In the records below, how many lines hold the word "cell"? Give only the number.

##########

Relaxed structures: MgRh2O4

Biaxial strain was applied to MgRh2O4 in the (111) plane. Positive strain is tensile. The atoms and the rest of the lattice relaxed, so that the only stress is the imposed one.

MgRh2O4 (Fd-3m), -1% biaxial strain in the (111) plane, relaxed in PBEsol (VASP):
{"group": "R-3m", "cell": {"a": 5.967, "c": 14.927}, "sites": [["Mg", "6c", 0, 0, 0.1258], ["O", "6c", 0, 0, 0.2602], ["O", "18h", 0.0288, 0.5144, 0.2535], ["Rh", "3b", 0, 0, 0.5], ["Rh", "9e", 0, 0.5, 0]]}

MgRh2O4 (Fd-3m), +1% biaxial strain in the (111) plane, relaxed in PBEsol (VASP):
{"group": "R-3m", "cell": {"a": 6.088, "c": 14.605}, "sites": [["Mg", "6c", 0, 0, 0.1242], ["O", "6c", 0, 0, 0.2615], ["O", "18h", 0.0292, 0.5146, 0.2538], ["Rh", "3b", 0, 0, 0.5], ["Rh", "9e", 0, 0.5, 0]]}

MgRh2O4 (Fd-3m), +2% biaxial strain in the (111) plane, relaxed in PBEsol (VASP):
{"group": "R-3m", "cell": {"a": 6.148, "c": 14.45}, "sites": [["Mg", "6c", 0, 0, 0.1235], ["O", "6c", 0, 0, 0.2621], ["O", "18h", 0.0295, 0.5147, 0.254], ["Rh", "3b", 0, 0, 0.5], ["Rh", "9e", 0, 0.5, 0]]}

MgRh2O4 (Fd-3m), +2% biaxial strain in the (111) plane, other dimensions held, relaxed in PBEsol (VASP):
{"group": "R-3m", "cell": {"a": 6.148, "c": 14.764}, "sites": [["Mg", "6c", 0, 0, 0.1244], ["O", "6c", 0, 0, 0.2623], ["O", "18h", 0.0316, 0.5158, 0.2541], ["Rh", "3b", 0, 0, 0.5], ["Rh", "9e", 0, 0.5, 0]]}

##########

Output for this exercise:
4